Using the passage on arbitration clauses in nursing home admission paperwork, answer these short questions, marking your answers the same way.
(a) Whom will the family meet with at admission?
(b) By about what percentage does the passage say awards at arbitration are smaller than in court?
(c) In which state does the passage say pre-dispute forced arbitration in nursing home and rehab admission paperwork used to be illegal?

Source passage:
□ □ □ □

At admission, the family will meet with an admissions director. Usually, a long, complicated, and difficult to read contract is presented to the family at admission. These documents are typically over 20 pages long, with attachments and addenda. In most cases, the admission director will simply flip pages and tell the family to “sign here.”
Somewhere, buried in the middle of all this, in complex legal terms, the facility often buries an arbitration clause. This clause states that if something terrible happens, or you loved one is killed, you give up your right to sue in court. Instead, you will go before a private mediator – a person hired to resolve the dispute. There is no jury, judge, or right to appeal, just the private mediator whose decision is totally binding. The arbitrator is not accountable to anyone.
The admissions people are hoping you miss the importance of this in the document, because no matter how much the document says that arbitration saves you time and money, this is not true. The reason companies want arbitration is because studies show that awards at arbitration are smaller than in court – by about 35%!
To be clear, you get absolutely nothing out of signing pre-dispute arbitration documents. You can always agree to it later after something terrible happens.
In New Jersey, pre-dispute forced arbitration in nursing home and rehab admission paperwork used to be totally and completely illegal. This makes sense because a person putting a loved one in a nursing home is making a difficult emotional decision. The family has very little bargaining ability. In many cases, mom or dad will already be in the building, and many people I talk to are afraid to “rock the boat,” and don’t want to be confrontational. As a result, most people will probably sign just about anything put in front of them to get a person the care they need.

□ □ □ □

Study material:
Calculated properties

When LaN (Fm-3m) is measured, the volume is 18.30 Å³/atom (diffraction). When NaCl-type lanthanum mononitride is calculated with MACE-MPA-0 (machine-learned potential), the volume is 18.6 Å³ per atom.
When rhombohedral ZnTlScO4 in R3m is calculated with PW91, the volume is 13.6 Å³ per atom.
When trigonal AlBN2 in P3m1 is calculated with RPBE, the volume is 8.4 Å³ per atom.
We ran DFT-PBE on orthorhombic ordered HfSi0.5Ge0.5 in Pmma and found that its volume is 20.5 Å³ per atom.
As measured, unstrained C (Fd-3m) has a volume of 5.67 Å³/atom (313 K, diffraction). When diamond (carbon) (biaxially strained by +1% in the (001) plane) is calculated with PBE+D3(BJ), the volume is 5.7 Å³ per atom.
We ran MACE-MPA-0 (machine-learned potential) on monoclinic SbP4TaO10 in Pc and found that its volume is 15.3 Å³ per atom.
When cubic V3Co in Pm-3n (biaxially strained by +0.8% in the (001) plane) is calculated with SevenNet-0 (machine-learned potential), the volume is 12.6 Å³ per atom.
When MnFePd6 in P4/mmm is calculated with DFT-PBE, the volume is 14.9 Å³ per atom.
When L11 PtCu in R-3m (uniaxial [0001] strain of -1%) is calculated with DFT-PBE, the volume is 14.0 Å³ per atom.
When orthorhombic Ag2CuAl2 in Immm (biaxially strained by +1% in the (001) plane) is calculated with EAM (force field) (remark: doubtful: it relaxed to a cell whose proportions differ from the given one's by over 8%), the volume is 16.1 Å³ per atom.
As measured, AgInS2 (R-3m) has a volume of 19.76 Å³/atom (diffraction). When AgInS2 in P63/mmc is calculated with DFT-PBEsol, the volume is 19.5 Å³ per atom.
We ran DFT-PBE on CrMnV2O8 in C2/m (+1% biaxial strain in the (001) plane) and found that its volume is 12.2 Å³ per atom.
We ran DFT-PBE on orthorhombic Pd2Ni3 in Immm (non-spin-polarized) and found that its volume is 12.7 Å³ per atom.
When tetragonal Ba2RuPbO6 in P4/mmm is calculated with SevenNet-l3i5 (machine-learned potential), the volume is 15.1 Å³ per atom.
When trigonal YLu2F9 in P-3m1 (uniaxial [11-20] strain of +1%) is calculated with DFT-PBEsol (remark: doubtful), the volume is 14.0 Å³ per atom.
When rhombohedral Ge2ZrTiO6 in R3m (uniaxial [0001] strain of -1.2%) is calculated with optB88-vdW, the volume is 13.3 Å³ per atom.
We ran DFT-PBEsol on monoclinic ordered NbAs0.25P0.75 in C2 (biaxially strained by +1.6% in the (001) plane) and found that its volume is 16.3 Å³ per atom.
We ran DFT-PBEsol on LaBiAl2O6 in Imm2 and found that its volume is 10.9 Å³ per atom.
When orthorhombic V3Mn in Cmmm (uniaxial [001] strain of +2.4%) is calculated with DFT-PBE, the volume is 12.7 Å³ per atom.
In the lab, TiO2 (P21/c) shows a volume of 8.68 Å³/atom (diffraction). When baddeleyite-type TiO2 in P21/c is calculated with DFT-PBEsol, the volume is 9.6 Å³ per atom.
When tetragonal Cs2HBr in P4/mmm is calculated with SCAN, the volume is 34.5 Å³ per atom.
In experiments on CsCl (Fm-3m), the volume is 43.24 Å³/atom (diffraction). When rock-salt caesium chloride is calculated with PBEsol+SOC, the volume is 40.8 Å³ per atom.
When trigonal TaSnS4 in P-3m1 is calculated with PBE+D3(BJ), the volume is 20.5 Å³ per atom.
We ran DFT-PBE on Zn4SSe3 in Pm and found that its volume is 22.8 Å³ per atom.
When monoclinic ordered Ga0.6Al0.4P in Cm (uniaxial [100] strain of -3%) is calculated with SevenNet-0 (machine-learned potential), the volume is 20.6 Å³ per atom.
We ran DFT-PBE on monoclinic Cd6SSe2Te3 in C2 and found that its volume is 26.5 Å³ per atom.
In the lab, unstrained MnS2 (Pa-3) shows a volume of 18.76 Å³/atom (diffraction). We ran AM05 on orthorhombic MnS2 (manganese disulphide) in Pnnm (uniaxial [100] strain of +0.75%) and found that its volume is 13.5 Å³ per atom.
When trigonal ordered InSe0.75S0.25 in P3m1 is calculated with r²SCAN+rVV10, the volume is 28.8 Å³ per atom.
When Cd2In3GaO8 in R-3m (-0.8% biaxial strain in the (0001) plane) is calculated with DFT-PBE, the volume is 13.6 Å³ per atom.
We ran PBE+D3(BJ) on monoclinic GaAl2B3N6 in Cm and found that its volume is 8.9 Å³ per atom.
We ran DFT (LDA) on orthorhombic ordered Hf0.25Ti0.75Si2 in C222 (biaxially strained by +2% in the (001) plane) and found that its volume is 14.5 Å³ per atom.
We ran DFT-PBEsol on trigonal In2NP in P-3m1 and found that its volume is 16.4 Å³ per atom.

□ □ □ □

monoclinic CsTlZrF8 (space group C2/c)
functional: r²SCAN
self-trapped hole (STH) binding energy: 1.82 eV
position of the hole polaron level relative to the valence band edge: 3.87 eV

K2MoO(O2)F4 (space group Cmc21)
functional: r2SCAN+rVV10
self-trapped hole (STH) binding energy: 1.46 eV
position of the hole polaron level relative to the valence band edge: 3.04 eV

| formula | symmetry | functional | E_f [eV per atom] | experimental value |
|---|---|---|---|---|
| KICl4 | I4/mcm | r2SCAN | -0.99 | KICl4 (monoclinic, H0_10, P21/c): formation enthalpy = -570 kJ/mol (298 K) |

□ □ □ □

Answer box:
(a) An admissions director.
(b) About 35%.
(c) New Jersey.